Most of my illustrators I’ve never met. We don’t discuss the project on the phone, or by email. In fact, in the vast majority of cases, the only time I have any direct contact with them is once the whole thing is done, dusted and published. I make a point at that stage of thanking them, generally by email (and in order to agree PLR shares.)
It’s not that I’m a curmudgeon, particularly. It’s not that I don’t care, passionately, how the book turns out. It’s just that we probably live hundreds, if not thousands of miles apart, and there’s no actual need for us to meet. And that publishers generally seem to like to keep us apart, so that neither one nor the other has an undue influence on the outcome. They don’t want me to say to the illustrator that it’s got to look like THIS (which is actually not my business), or to tell them if I’m not 100% happy with their artwork (which again, although of course I’m desperately hoping I’ll love it, is not my job).

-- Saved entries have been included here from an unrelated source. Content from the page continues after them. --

Relaxed surfaces of Ba2LuO4 (I4/mmm)

Miller indices refer to the conventional cell with roughly a = 4.3 Å, c = 13.6 Å. A slab's termination, or an adsorbate's site, needn't be the most stable one. Unless it was free, the lattice is the bulk crystal's, which may come from another functional.

A (103) slab (16 Ba, 8 Lu and 32 O atoms, net moment 3.8 μB), relaxed in r2SCAN:
56
Lattice="8.5656 0 0 -2.1414 9.2704 0 0 0 28.2137" pbc="T T F"
O 6.422 8.764 7.962
O -0.006 0.8 8.234
O 4.287 0.994 8.68
O 0.02 6.237 9.079
O 4.266 6.226 9.106
Ba 0.161 9.087 9.401
Ba 4.117 9.077 9.4
Lu 6.434 6.341 9.528
Lu 2.134 6.225 9.562
Ba 4.307 3.236 9.753
Ba -0.014 3.153 9.857
O 6.456 4.607 10.641
O 2.118 4.56 10.701
O 2.125 7.729 10.965
O 1.904 1.62 11.1
O 6.652 1.644 11.076
O 6.448 7.671 11.077
O 4.284 3.23 12.417
Ba -0.026 6.181 12.445
Ba 4.294 6.169 12.448
Lu 6.427 3.322 12.531
Lu 2.14 3.295 12.552
O 0.001 3.446 12.555
Ba 4.289 0.42 12.85
Ba -0.009 0.453 12.763
O 6.325 5.059 13.885
O 2.264 4.98 13.955
O 2.168 1.824 14.106
O 6.398 1.878 14.107
O 0.099 7.913 14.328
O 4.16 7.992 14.259
Ba 4.276 3.282 15.364
Ba 0.009 3.249 15.45
O -0.001 0.256 15.659
Lu 2.139 0.38 15.683
Lu 6.426 0.407 15.662
O 4.281 0.471 15.797
Ba 2.13 6.803 15.766
Ba 6.451 6.791 15.769
O 1.913 2.058 17.137
O 6.662 2.081 17.113
O -0.024 5.301 17.137
O 4.3 5.243 17.249
O 4.306 8.412 17.513
O -0.032 8.365 17.572
Ba 0.014 0.549 18.357
Ba 4.258 0.466 18.46
Lu -0.01 6.632 18.686
Lu 4.291 6.747 18.651
Ba 2.307 3.895 18.814
Ba 6.263 3.885 18.813
O 2.158 6.746 19.108
O 6.404 6.735 19.135
O 4.279 2.708 19.534
O 0.006 2.902 19.98
O 0.002 4.208 20.252

A (001) slab (8 Ba, 4 Lu and 16 O atoms, net moment 3.9 μB), relaxed in r2SCAN:
28
Lattice="4.2828 0 0 0 8.5656 0 0 0 26.8488" pbc="T T F"
O 3.764 4.289 7.811
O 4.252 8.562 7.92
Ba 2.211 2.015 8.179
Ba 2.209 6.556 8.184
O 2.158 4.279 9.721
O 0.039 2.142 9.99
O 0.041 6.428 10.001
Lu 0.036 0.001 10.121
O 2.176 0.007 10.062
Lu 0.018 4.287 10.067
Ba 2.18 2.143 12
Ba 2.172 6.433 12.031
O 4.27 4.277 12.222
O 0.034 0.006 12.278
O 2.175 2.145 14.543
O 2.125 6.439 14.598
Ba 0.039 0.01 14.82
Ba 0.033 4.283 14.789
Lu 2.178 2.151 16.7
O 2.18 0.01 16.83
O 0.035 2.145 16.759
O 2.183 4.289 16.82
Lu 2.159 6.431 16.753
O 0.017 6.437 17.1
Ba 0.07 0.138 18.643
Ba 0.068 4.163 18.635
O 2.112 2.153 18.901
O 1.623 6.43 19.01

A (213) slab (12 Ba, 6 Lu and 24 O atoms, net moment 1.8 μB), relaxed in r2SCAN with the first 14 atoms held:
42
Lattice="7.3377 0 0 1.2499 9.4947 0 0 0 25.6156" pbc="T T F"
O 5.463 0.247 11.437
O 0.738 1.835 11.419
O 4.1 8.154 11.455
Ba 7.841 4.763 12.197
O 5.463 3.145 12.317
Lu 6.088 7.892 12.317
Ba 3.085 1.526 12.437
O 2.85 4.454 13.215
O 5.463 6.042 13.197
O 8.076 7.63 13.179
Ba 6.591 1.064 13.957
Lu 4.838 4.193 14.077
O 5.463 8.94 14.077
Ba 3.085 7.321 14.196
O 5.788 6.726 7.432
O 6.917 7.458 7.356
O 1.208 0.217 8.495
O 7.314 0.758 8.754
Lu 7.375 5.79 8.891
Ba 1.761 2.791 9.01
Ba 5.239 9.03 9.232
O 6.612 3.996 9.536
O 1.91 5.446 9.719
O 3.956 2.052 9.803
O 6.619 6.925 10.368
Lu 6.02 2.155 10.58
Ba 4.264 5.262 10.836
Ba 1.675 8.458 10.775
O 4.204 2.306 14.923
O 1.561 0.56 15.115
O 6.765 4.006 15.202
Ba 6.708 6.857 15.541
Ba 1.88 3.421 15.644
Lu 3.691 0.441 15.92
O 4.081 5.111 16.115
O 5.822 0.586 16.61
O 1.672 6.917 16.846
O 4.463 7.989 16.966
Ba 5.264 2.925 17.228
Ba 0.773 0.095 17.418
O 2.879 1.872 17.475
Lu 3.453 6.376 17.52

A (110) slab (8 Ba, 4 Lu and 16 O atoms, net moment 4 μB), relaxed in r2SCAN:
28
Lattice="6.0568 0 0 -3.0284 6.6836 0 0 0 27.9135" pbc="T T F"
O 1.995 0 8.303
Lu 0.078 0 9.413
O -0.318 2.113 9.493
O 2.71 4.571 9.493
Ba 3.078 2.065 9.604
Ba 0.049 4.619 9.604
O 4.524 0 10.835
O 1.505 0 10.862
Lu 3.028 0 12.448
O 3.099 2.204 12.365
O 0.071 4.479 12.365
Ba -0.042 1.917 12.479
Ba 2.986 4.767 12.479
O 1.488 0 13.928
O 4.517 0 13.985
Ba 2.986 1.917 15.434
Ba -0.042 4.767 15.434
Lu -0.001 0 15.466
O 0.071 2.204 15.548
O 3.099 4.479 15.548
O 1.495 0 17.078
O 4.534 0 17.052
Ba 0.049 2.065 18.31
Ba 3.078 4.619 18.31
O 2.71 2.113 18.421
O -0.318 4.571 18.421
Lu 3.106 0 18.5
O 5.023 0 19.611

A (312) slab (16 Ba, 8 Lu and 32 O atoms, net moment 5.9 μB), relaxed in r2SCAN with the first 20 atoms held:
56
Lattice="7.3377 0 0 2.3383 12.5868 0 0 0 26.4189" pbc="T T F"
Ba 7.841 3.114 11.601
O 5.576 9.501 11.652
O 6.713 0.48 11.882
O 4.213 6.774 11.882
O 2.85 4.047 12.112
Ba 7.923 10.433 12.163
Lu 4.838 4.836 12.546
Ba 4.092 11.826 12.928
O 6.826 5.626 12.979
O 5.463 2.898 13.209
O 2.963 9.192 13.209
O 4.1 0.171 13.44
Ba 1.835 6.558 13.491
Lu 6.088 0.961 13.873
O 0.738 1.75 14.307
Ba 5.341 7.951 14.255
O 4.213 5.317 14.537
O 9.051 11.61 14.537
Ba 3.085 2.683 14.818
O 7.688 8.883 14.767
O 4.623 4.802 7.715
O 3.162 11.557 8.09
Ba 1.86 9.438 8.474
Lu 6.314 3.906 8.67
O 4.186 8.331 9.188
O 6.515 1.964 9.28
O 7.92 5.012 9.281
Ba 5.361 10.938 9.271
Ba 2.98 5.694 9.586
O 7.795 11.427 9.605
Lu 7.316 0.08 9.831
O 5.29 4.384 10.389
O 2.005 0.629 10.538
Ba 6.546 6.986 10.458
O 2.986 10.655 10.501
O 1.553 8.018 10.694
Ba 4.297 1.72 10.959
Lu 3.606 8.7 11.233
Lu 2.305 9.68 15.185
Ba 6.668 4.029 15.455
O 4.377 10.398 15.79
Ba 6.724 11.433 15.92
O 2.91 7.757 16.045
O 5.682 1.418 16.054
O 1.529 5.274 16.107
Lu 3.654 5.721 16.466
Ba 0.589 0.129 16.778
O 5.38 7.036 16.994
O 2.984 0.875 17.081
Ba 7.851 7.486 17.088
O 4.414 3.852 17.158
O 9.057 10.094 17.26
Lu 4.598 1.913 17.771
Ba 4.071 9.076 17.85
O 6.28 0.933 19.024
O 5.357 1.39 19.872

A (100) slab (10 Ba, 5 Lu and 20 O atoms, net moment 4.9 μB), relaxed in r2SCAN:
35
Lattice="4.2828 0 0 0 13.3673 0 0 0 24.3656" pbc="T T F"
O 2.141 0 7.771
Lu 0 0 7.949
O 2.141 6.684 7.854
Ba 0 4.702 8.145
Ba 0 8.665 8.145
O 0 2.161 8.225
O 0 11.207 8.225
O 2.141 4.488 9.933
O 2.141 8.879 9.933
O 0 0 10.014
Lu 2.141 6.684 10.017
Ba 2.141 1.915 10.053
O 0 6.684 10.063
Ba 2.141 11.452 10.053
Lu 0 0 12.183
O 2.141 0 12.183
O 0 2.19 12.183
Ba 0 4.756 12.183
O 2.141 6.684 12.183
Ba 0 8.612 12.183
O 0 11.177 12.183
Ba 2.141 1.915 14.313
O 0 6.684 14.303
Lu 2.141 6.684 14.349
Ba 2.141 11.452 14.313
O 0 0 14.352
O 2.141 4.488 14.433
O 2.141 8.879 14.433
O 0 2.161 16.141
O 0 11.207 16.141
Ba 0 4.702 16.22
Ba 0 8.665 16.22
Lu 0 0 16.417
O 2.141 6.684 16.512
O 2.141 0 16.594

(And, by the way, the publishers also don’t want the illustrator to say to me, ‘Please could you change the wording to make your zebra green, Malachy, because I spilt a pot of paint on him, and I don’t want to have to draw the whole caboodle again.’ Sort of thing.)
I learnt this when one of my very first picture books was being illustrated. The publisher sent me the early roughs. 'We hope you like them as much as we do.' I spent hours and heart's blood compiling a list of comments / reservations / suggestions. Some weeks later I got sent the next stage of illustration. Not a whiff of my suggestions had been incorporated. I asked why. ‘Oh, the illustrator’s far too sensitive to hear that sort of thing.’ Hmm.
But the thing was, they were right and I was wrong, really. Because even though the book ended up a long long way from how I’d envisaged it, somehow it worked. Because what I hadn’t realised until then is that the art of illustration is NOT about translating the words into pictures. It’s about going beyond and beneath and around the words, and the characters within them, to make that story richer, deeper, funnier and massively more enthralling. That’s what a good illustrator does. That’s what a good art editor is working towards. And that’s why, these days, I leave them to it.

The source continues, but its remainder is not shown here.